Friday, 03/21/2014 11:08:15 PM

Friday, March 21, 2014 11:08:15 PM

Post# of 866829
Obit posted:

There are no identifiable "defects" in the Fairholme taking claims lawsuit in the US Court of Federal Claims that can be readily pointed out. What would such defects be in a takings claim lawsuit against the USA?

Chessmasters response:
By "defects" I mean that if we lost on "point A", then we could possibly still win by persuing "point B".

One advantage the Plaintif's seem to have: The Plaintiff's, even if we "lost it all" could file a somewhat similar lawsuit, perhaps even in a different state/district court, but while learning, and correcting the errors made in the previous suit.

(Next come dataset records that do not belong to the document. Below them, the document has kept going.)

Calculated properties

| Compound | Space group | Theory | Result |
|---|---|---|---|
| Rb2MnV2O7 | P4_2/mnm, no. 136 | r2SCAN+U | electron eff. mass (ab plane) 14 m_0 |
| KTlS3 | Cmc2_1, no. 36 | r2SCAN+rVV10 | electron effective mass along a 0.23 m_0; me* along c 0.54 m_0; effective mass of electrons along the crystallographic b axis 0.81 m_0 |
| Y2BiRuO8 | Cmmm, no. 65 | r²SCAN | electron effective mass along a 4.9 m_0; effective mass of electrons along the crystallographic b axis 4.9 m_0; me* along c 22 m_0 |
| KLiTiS3 | C2/c, no. 15 | r²SCAN | effective mass mn* for electrons 6° away from [101] 1.1 m_0; effective mass mn* for electrons 4° away from [10−1] 1.2 m_0 |
| CsYP2O7 | P21/c | r²SCAN | effective mass mn* for electrons 3° away from [10−1] 0.49 m_0; effective mass of electrons along the crystallographic b axis 0.52 m_0; effective mass mn* for electrons 4° away from [101] 0.56 m_0 |
| K2ZrTe3 | P21/c | r2SCAN+rVV10 | me* along c 0.17 m_0; effective mass of electrons along the crystallographic b axis 1.5 m_0; electron effective mass m* parallel to the reciprocal axis a* 14 m_0 |
| FeP4O12 | C2/c | r2SCAN+U | conduction-band effective mass at 5° from the normal to the (001) plane 0.35 m_0; me* at 5° from a 9.9 m_0 |
| Cs3(B12H12)At | R-3m, no. 166 | r²SCAN | electron eff. mass (ab plane) 0.37 m_0; me* along c 0.48 m_0 |
| Li3IO4 | Pmn2_1, no. 31 | r²SCAN | me* along c 0.81 m_0; electron effective mass along a 1.8 m_0; effective mass of electrons along the crystallographic b axis 5.9 m_0 |
| PuF3 | P6_3/mmc, no. 194 | r²SCAN | electron eff. mass (ab plane) 21 m_0; me* along c 17 m_0 |
| Nd2Ti3O8Cl2 | Pbcn, no. 60 | r²SCAN | me* along c 5.4 m_0 |
| NiSbO2 | C222_1, no. 20 | r2SCAN+U | electron effective mass along a 0.14 m_0; me* along c 0.34 m_0; effective mass of electrons along the crystallographic b axis 0.64 m_0 |
| C19H16F4O | P-1, no. 2 | r2SCAN+rVV10 | me* at 11° from a 2.9 m_0; effective mass mn* for electrons 20° away from [01−1] 19 m_0 |
| Li4MnHfO6 | C2, no. 5 | r2SCAN+U | effective mass mn* for electrons 7° away from [101] 1.2 m_0; effective mass of electrons along the crystallographic b axis 3.3 m_0; effective mass mn* for electrons 7° away from [10−1] 16 m_0 |
| YCrSnO6 | Cc | r2SCAN+U | effective mass of electrons along the crystallographic b axis 1.1 m_0; effective mass mn* for electrons 25° away from [101] 1.6 m_0; effective mass mn* for electrons 8° away from [10−1] 4.2 m_0 |
| Pd2GeO6 | C2/m, no. 12 | r2SCAN+rVV10 | effective mass mn* for electrons 30° away from [101] 0.69 m_0; effective mass of electrons along the crystallographic b axis 1.3 m_0; effective mass mn* for electrons 11° away from [10−1] 1.6 m_0 |
| KTl3Br4 | Cmmm, no. 65 | r2SCAN+rVV10 | me* along c 0.29 m_0; electron effective mass along a 0.29 m_0; effective mass of electrons along the crystallographic b axis 0.82 m_0 |
| La2MgSnO6 | R-3 | r²SCAN | electron eff. mass (ab plane) 1.9 m_0; me* along c 1.6 m_0 |
| KSbP2Se6 | P2_1, no. 4 | r2SCAN+rVV10 | effective mass of electrons along the crystallographic b axis 2.2 m_0; effective mass mn* for electrons 26° away from [10−1] 2.8 m_0; effective mass mn* for electrons 5° away from [101] 4.4 m_0 |
| Ca2ScNbO6 | P2_1/c, no. 14 | r²SCAN | effective mass of electrons along the crystallographic b axis 1.0 m_0; conduction-band effective mass at 20° from the normal to the (001) plane 1.1 m_0; effective mass mn* for electrons 15° away from [10−1] 1.2 m_0 |
| CaFe2AmO6 | P2_1, no. 4 | r2SCAN+U | conduction-band effective mass at 22° from the normal to the (001) plane 48 m_0 |
| SrHfTeO6 | P-31c | r²SCAN | electron eff. mass (ab plane) 0.52 m_0; me* along c 1.7 m_0 |
| CoMn2TiO6 | R3, no. 146 | r2SCAN+U | electron eff. mass (ab plane) 5.2 m_0; me* along c 3.1 m_0 |
| Cs4Rb3AgF8 | C2/m, no. 12 | r²SCAN | effective mass mn* for electrons 12° away from [10−1] 0.62 m_0; effective mass of electrons along the crystallographic b axis 0.65 m_0; effective mass mn* for electrons 24° away from [101] 0.69 m_0 |
| Ba2MnNpS5 | Cmc2_1, no. 36 | r2SCAN+rVV10 | electron effective mass along a 4.9 m_0; me* along c 22 m_0; effective mass of electrons along the crystallographic b axis 35 m_0 |
| Ni3O4 | Cmmm | r2SCAN+U | effective mass of electrons along the crystallographic b axis 0.70 m_0; me* along c 1.0 m_0; electron effective mass along a 1.0 m_0 |
| KFe2PdBr8 | Cm, no. 8 | r2SCAN+U+rVV10 | effective mass of electrons along the crystallographic b axis 1.1 m_0; effective electron mass at 6° to the c direction 19 m_0; CB effective mass me* at 6° from the a* direction 29 m_0 |
| Rb2CeNpN4 | P2/m, no. 10 | r²SCAN | effective mass of electrons along the crystallographic b axis 4.8 m_0; CB effective mass me* at 7° from the a* direction 8.6 m_0; effective electron mass at 7° to the c direction 23 m_0 |
| CrMoO4 | C2/c, no. 15 | r2SCAN+U | effective mass mn* for electrons 4° away from [10−1] 1.2 m_0; conduction-band effective mass at 23° from the normal to the (001) plane 2.4 m_0; effective mass of electrons along the crystallographic b axis 3.3 m_0 |
| BaAg2PuCl8 | P-1, no. 2 | r2SCAN+rVV10 | effective mass mn* for electrons 17° away from [110] 50 m_0 |
| RbAs4O6F | P6/mmm, no. 191 | r2SCAN+rVV10 | electron eff. mass (ab plane) 1.3 m_0; me* along c 3.0 m_0 |
| AgNpTiO6 | P-31c, no. 163 | r²SCAN | electron eff. mass (ab plane) 17 m_0; me* along c 26 m_0 |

This seems to happen because the plaintiffs do not necessarily argue every possible or plausable issue, but only the "best shots". And, there may be multiple "best shots" and the attorney needs to choose which he thinks are his best routes. He could also change his mind, sometimes after "discovery" reveals more information that he did not have available with the "old" lawsuit.

Of course, the government can appeal a shareholder favorable ruling to the US Supreme Court, where I assume all Federal District Courts are appealed. It would appear that the case would almost certainly be appealed regardless of the outcome, because the stakes are so high.

Im sure you are aware that the odds are very long against either side successfully appealing to SCOTUS, since most of the time the writ of Certiorari is denied and the case wont be even heard by SCOTUS.